- READING PASSAGE:
Every Architectural Change For RTX 50 Series Disclosed So Far

Posted by MrMPFR@reddit | hardware | View on Reddit | 162 comments

Disclaimer: Flagged as a rumor due to cautious commentary on publicly available information.

There are some key changes in the Blackwell 2.0 design or RTX 50 series that seem to have flown under the radar on Reddit and in the general media coverage. Here I’ll be covering those in addition to more widely reported changes. With that said we still need the Whitepaper for the full picture.

The info is derived from the official keynote and the NVIDIA website post on the 50 series laptops.

If you want to know what the implications are this igor’sLAB article is good+ this article by Tom’s Hardware is good too for additional details and analysis.

Neural Shaders

Hardware support for neural shaders is result of the integration of neural networks inside of the programmable shader pipeline. This is possible because Blackwell has tighter co-integration of Tensor and CUDA cores which optimizes performance. In addition Shader Execution Reordering (SER) has been enhanced with software and hardware level improvements. For example the new reorder logic is twice as efficient as Ada Lovelace. This increases the speed of neural shaders.

Improved Tensor Cores

New support for FP6 and FP4 is ported functionality from datacenter Blackwell. This is part of the Second Generation Transformer Engine. To drive Multiple Frame Generation Blackwell’s tensor cores have doubled throughput (INT8 + other formats) vs Ada Lovelace and 4x with FP4.

Flip metering

The display engine has been updated with flip metering logic that allows for much more consistent frame pacing for Multiple Frame Generation and Frame Generation on 50 series.

Redesigned RT cores

The ray triangle intersection rate is doubled yet again to 8x per RT core as it’s been done with every generation since Turing. Here’s the ray triangle intersection rate for each generation:

Turing = 1x
Ampere = 2x
Ada Lovelace = 4x
Blackwell = 8x

Like previous generations no changes for BVH traversal and ray box intersections have been disclosed.

The new SER implementation also seem to benefit ray tracing as per RTX Kit site:

”SER allows applications to easily reorder threads on the GPU, reducing the divergence effects that occur in particularly challenging ray tracing workloads like path tracing. New SER innovations in GeForce RTX 50 Series GPUs further improve efficiency and precision of shader reordering operations compared to GeForce RTX 40 Series GPUs.”

- WHAT YOU NEED TO DO:
According to the post on RTX 50 series architectural changes, which logic was added to the display engine to make frame pacing much more consistent?

- RECORD EXCERPTS:
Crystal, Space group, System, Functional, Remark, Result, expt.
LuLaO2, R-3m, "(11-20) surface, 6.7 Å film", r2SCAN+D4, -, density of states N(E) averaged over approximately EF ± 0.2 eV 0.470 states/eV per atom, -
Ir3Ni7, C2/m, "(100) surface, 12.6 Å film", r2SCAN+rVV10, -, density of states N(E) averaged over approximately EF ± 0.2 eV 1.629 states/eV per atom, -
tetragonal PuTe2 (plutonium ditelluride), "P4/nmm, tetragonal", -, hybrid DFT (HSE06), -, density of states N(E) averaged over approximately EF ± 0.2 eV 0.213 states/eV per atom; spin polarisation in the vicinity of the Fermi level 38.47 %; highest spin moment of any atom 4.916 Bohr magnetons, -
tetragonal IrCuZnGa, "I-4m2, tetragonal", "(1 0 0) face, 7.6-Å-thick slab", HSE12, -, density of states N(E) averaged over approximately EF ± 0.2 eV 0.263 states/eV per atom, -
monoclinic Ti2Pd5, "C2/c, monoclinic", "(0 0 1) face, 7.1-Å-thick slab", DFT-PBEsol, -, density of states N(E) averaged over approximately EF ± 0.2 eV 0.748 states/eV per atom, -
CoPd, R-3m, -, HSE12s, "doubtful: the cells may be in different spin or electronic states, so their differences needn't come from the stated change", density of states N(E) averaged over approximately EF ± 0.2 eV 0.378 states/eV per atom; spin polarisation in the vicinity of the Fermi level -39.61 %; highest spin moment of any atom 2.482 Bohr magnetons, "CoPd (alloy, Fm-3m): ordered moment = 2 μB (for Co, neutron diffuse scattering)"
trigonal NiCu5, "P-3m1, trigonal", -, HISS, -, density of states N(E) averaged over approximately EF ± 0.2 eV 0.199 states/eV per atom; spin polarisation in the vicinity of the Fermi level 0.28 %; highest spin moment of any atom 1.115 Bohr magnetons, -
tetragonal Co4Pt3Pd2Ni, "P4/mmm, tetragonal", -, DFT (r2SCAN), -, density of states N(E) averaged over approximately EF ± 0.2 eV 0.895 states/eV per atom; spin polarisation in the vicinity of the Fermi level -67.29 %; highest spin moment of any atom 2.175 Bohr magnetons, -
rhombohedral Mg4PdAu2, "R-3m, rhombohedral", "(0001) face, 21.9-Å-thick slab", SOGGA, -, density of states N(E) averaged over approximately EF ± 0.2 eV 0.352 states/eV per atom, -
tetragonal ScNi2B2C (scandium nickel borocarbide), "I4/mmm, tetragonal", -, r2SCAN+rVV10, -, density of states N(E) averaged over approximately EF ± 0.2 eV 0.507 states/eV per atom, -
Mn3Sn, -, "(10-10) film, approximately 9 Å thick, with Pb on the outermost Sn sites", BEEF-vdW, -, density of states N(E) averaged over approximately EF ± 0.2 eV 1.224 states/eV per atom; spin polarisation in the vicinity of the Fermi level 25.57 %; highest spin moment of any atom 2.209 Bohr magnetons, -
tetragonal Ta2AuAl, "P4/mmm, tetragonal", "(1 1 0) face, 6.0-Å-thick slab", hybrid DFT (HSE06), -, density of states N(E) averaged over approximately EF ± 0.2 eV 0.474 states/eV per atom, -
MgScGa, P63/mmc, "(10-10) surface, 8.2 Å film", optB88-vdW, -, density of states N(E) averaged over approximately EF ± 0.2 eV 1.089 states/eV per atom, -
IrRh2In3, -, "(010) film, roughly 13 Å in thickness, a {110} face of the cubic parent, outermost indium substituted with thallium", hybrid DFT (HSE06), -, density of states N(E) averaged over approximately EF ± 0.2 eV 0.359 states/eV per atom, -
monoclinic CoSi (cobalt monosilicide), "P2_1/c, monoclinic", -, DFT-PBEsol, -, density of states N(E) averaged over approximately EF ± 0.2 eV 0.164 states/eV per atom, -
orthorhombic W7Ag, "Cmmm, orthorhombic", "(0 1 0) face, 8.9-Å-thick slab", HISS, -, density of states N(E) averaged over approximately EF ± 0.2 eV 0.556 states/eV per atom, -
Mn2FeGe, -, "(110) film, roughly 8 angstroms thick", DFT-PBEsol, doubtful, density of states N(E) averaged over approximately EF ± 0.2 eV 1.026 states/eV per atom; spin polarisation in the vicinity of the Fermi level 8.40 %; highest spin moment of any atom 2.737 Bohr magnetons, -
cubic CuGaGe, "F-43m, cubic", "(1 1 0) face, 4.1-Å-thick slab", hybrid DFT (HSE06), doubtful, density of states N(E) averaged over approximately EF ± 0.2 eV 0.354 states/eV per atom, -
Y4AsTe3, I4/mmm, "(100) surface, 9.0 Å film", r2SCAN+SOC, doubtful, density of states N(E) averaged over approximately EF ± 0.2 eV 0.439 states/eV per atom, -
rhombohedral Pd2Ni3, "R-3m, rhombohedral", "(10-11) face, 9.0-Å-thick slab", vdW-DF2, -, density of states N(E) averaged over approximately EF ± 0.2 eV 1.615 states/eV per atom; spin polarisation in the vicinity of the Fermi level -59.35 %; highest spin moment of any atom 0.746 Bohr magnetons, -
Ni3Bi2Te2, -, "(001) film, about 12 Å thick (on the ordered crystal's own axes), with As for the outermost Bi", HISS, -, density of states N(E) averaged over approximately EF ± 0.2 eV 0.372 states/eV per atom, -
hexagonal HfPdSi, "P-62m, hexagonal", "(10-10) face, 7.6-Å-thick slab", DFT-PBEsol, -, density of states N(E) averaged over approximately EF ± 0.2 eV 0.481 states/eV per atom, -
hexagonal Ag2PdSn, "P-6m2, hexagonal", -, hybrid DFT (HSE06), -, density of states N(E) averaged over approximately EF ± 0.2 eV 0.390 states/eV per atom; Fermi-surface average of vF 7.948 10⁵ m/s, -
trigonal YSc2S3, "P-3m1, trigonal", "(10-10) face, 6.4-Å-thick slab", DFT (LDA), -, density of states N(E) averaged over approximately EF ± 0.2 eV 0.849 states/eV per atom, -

- RESPONSE TO THE EXERCISE:
Flip metering logic.